## EXERCISE BRIEF
Your answer should consist of the listing, repeated exactly.

═════ DATASET EXCERPT

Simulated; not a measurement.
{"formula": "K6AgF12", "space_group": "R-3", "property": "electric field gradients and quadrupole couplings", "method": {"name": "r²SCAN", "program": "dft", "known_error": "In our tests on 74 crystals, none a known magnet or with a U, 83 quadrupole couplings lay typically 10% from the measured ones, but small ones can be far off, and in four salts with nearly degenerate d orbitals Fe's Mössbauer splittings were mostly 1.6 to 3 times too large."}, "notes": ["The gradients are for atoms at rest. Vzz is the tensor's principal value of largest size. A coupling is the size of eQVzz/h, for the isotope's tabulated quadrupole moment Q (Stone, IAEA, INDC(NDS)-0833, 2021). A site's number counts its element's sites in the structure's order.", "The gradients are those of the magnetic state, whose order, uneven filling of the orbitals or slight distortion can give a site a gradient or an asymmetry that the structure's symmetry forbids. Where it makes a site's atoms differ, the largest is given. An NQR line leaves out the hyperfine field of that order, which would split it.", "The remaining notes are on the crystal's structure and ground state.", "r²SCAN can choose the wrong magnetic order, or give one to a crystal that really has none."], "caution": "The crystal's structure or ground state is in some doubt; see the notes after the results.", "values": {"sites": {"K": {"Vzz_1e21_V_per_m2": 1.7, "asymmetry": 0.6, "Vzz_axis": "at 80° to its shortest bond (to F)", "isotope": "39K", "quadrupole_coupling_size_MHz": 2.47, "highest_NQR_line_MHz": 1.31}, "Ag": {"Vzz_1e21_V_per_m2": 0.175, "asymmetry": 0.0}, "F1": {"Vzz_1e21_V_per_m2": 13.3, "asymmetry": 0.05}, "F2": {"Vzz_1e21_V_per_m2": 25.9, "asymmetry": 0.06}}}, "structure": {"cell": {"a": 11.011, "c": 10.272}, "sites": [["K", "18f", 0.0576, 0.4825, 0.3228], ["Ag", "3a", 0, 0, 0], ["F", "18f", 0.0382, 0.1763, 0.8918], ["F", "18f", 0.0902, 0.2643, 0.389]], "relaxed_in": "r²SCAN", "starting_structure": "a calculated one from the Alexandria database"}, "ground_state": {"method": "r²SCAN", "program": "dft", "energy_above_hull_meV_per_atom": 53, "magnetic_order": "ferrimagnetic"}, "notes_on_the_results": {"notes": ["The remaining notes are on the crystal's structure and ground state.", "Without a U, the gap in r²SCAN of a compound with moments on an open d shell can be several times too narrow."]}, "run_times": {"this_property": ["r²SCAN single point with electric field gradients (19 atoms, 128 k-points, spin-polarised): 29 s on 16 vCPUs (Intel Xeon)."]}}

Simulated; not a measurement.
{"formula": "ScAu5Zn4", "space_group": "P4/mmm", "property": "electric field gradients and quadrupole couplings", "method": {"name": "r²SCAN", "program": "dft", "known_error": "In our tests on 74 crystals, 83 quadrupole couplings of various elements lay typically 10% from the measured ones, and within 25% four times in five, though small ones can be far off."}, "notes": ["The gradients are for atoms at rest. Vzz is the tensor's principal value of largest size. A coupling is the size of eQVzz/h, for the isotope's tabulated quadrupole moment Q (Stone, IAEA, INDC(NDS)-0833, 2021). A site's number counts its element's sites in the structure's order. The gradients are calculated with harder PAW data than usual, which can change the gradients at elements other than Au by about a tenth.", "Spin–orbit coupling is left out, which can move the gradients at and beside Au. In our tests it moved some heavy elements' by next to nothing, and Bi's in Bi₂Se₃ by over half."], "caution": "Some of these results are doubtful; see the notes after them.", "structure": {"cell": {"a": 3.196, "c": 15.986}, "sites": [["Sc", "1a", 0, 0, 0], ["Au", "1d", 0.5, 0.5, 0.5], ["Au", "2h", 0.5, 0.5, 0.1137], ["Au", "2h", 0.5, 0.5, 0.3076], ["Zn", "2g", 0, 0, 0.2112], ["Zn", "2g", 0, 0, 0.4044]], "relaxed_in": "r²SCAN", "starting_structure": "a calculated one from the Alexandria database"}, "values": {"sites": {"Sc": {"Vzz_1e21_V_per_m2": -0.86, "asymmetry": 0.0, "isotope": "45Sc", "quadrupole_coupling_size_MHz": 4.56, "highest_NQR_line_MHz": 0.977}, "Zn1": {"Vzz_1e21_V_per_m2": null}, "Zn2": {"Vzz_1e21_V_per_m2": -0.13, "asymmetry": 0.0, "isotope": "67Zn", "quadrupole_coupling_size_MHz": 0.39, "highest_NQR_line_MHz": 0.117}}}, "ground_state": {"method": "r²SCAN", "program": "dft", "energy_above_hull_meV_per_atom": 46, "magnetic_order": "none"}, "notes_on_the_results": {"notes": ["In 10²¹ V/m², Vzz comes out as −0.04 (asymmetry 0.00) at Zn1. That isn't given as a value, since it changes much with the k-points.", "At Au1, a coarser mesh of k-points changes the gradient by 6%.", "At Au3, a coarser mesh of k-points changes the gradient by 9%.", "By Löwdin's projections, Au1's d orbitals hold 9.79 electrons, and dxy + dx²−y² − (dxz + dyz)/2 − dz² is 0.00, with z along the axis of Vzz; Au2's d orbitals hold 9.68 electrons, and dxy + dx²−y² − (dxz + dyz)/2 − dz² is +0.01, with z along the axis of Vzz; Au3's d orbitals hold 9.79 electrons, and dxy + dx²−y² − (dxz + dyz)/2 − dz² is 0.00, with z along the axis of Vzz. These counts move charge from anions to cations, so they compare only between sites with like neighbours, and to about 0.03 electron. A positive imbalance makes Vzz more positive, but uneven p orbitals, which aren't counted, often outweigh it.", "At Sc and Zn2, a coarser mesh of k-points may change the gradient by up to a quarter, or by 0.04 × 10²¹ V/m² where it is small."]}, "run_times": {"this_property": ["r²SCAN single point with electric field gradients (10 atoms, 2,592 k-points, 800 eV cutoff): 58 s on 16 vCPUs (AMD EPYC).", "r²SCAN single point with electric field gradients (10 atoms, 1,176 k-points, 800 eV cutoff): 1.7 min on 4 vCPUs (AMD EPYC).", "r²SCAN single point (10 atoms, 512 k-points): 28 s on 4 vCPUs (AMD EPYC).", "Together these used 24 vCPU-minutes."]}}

══════════

## TASK RESULT
Simulated; not a measurement.
{"formula": "K6AgF12", "space_group": "R-3", "property": "electric field gradients and quadrupole couplings", "method": {"name": "r²SCAN", "program": "dft", "known_error": "In our tests on 74 crystals, none a known magnet or with a U, 83 quadrupole couplings lay typically 10% from the measured ones, but small ones can be far off, and in four salts with nearly degenerate d orbitals Fe's Mössbauer splittings were mostly 1.6 to 3 times too large."}, "notes": ["The gradients are for atoms at rest. Vzz is the tensor's principal value of largest size. A coupling is the size of eQVzz/h, for the isotope's tabulated quadrupole moment Q (Stone, IAEA, INDC(NDS)-0833, 2021). A site's number counts its element's sites in the structure's order.", "The gradients are those of the magnetic state, whose order, uneven filling of the orbitals or slight distortion can give a site a gradient or an asymmetry that the structure's symmetry forbids. Where it makes a site's atoms differ, the largest is given. An NQR line leaves out the hyperfine field of that order, which would split it.", "The remaining notes are on the crystal's structure and ground state.", "r²SCAN can choose the wrong magnetic order, or give one to a crystal that really has none."], "caution": "The crystal's structure or ground state is in some doubt; see the notes after the results.", "values": {"sites": {"K": {"Vzz_1e21_V_per_m2": 1.7, "asymmetry": 0.6, "Vzz_axis": "at 80° to its shortest bond (to F)", "isotope": "39K", "quadrupole_coupling_size_MHz": 2.47, "highest_NQR_line_MHz": 1.31}, "Ag": {"Vzz_1e21_V_per_m2": 0.175, "asymmetry": 0.0}, "F1": {"Vzz_1e21_V_per_m2": 13.3, "asymmetry": 0.05}, "F2": {"Vzz_1e21_V_per_m2": 25.9, "asymmetry": 0.06}}}, "structure": {"cell": {"a": 11.011, "c": 10.272}, "sites": [["K", "18f", 0.0576, 0.4825, 0.3228], ["Ag", "3a", 0, 0, 0], ["F", "18f", 0.0382, 0.1763, 0.8918], ["F", "18f", 0.0902, 0.2643, 0.389]], "relaxed_in": "r²SCAN", "starting_structure": "a calculated one from the Alexandria database"}, "ground_state": {"method": "r²SCAN", "program": "dft", "energy_above_hull_meV_per_atom": 53, "magnetic_order": "ferrimagnetic"}, "notes_on_the_results": {"notes": ["The remaining notes are on the crystal's structure and ground state.", "Without a U, the gap in r²SCAN of a compound with moments on an open d shell can be several times too narrow."]}, "run_times": {"this_property": ["r²SCAN single point with electric field gradients (19 atoms, 128 k-points, spin-polarised): 29 s on 16 vCPUs (Intel Xeon)."]}}

Simulated; not a measurement.
{"formula": "ScAu5Zn4", "space_group": "P4/mmm", "property": "electric field gradients and quadrupole couplings", "method": {"name": "r²SCAN", "program": "dft", "known_error": "In our tests on 74 crystals, 83 quadrupole couplings of various elements lay typically 10% from the measured ones, and within 25% four times in five, though small ones can be far off."}, "notes": ["The gradients are for atoms at rest. Vzz is the tensor's principal value of largest size. A coupling is the size of eQVzz/h, for the isotope's tabulated quadrupole moment Q (Stone, IAEA, INDC(NDS)-0833, 2021). A site's number counts its element's sites in the structure's order. The gradients are calculated with harder PAW data than usual, which can change the gradients at elements other than Au by about a tenth.", "Spin–orbit coupling is left out, which can move the gradients at and beside Au. In our tests it moved some heavy elements' by next to nothing, and Bi's in Bi₂Se₃ by over half."], "caution": "Some of these results are doubtful; see the notes after them.", "structure": {"cell": {"a": 3.196, "c": 15.986}, "sites": [["Sc", "1a", 0, 0, 0], ["Au", "1d", 0.5, 0.5, 0.5], ["Au", "2h", 0.5, 0.5, 0.1137], ["Au", "2h", 0.5, 0.5, 0.3076], ["Zn", "2g", 0, 0, 0.2112], ["Zn", "2g", 0, 0, 0.4044]], "relaxed_in": "r²SCAN", "starting_structure": "a calculated one from the Alexandria database"}, "values": {"sites": {"Sc": {"Vzz_1e21_V_per_m2": -0.86, "asymmetry": 0.0, "isotope": "45Sc", "quadrupole_coupling_size_MHz": 4.56, "highest_NQR_line_MHz": 0.977}, "Zn1": {"Vzz_1e21_V_per_m2": null}, "Zn2": {"Vzz_1e21_V_per_m2": -0.13, "asymmetry": 0.0, "isotope": "67Zn", "quadrupole_coupling_size_MHz": 0.39, "highest_NQR_line_MHz": 0.117}}}, "ground_state": {"method": "r²SCAN", "program": "dft", "energy_above_hull_meV_per_atom": 46, "magnetic_order": "none"}, "notes_on_the_results": {"notes": ["In 10²¹ V/m², Vzz comes out as −0.04 (asymmetry 0.00) at Zn1. That isn't given as a value, since it changes much with the k-points.", "At Au1, a coarser mesh of k-points changes the gradient by 6%.", "At Au3, a coarser mesh of k-points changes the gradient by 9%.", "By Löwdin's projections, Au1's d orbitals hold 9.79 electrons, and dxy + dx²−y² − (dxz + dyz)/2 − dz² is 0.00, with z along the axis of Vzz; Au2's d orbitals hold 9.68 electrons, and dxy + dx²−y² − (dxz + dyz)/2 − dz² is +0.01, with z along the axis of Vzz; Au3's d orbitals hold 9.79 electrons, and dxy + dx²−y² − (dxz + dyz)/2 − dz² is 0.00, with z along the axis of Vzz. These counts move charge from anions to cations, so they compare only between sites with like neighbours, and to about 0.03 electron. A positive imbalance makes Vzz more positive, but uneven p orbitals, which aren't counted, often outweigh it.", "At Sc and Zn2, a coarser mesh of k-points may change the gradient by up to a quarter, or by 0.04 × 10²¹ V/m² where it is small."]}, "run_times": {"this_property": ["r²SCAN single point with electric field gradients (10 atoms, 2,592 k-points, 800 eV cutoff): 58 s on 16 vCPUs (AMD EPYC).", "r²SCAN single point with electric field gradients (10 atoms, 1,176 k-points, 800 eV cutoff): 1.7 min on 4 vCPUs (AMD EPYC).", "r²SCAN single point (10 atoms, 512 k-points): 28 s on 4 vCPUs (AMD EPYC).", "Together these used 24 vCPU-minutes."]}}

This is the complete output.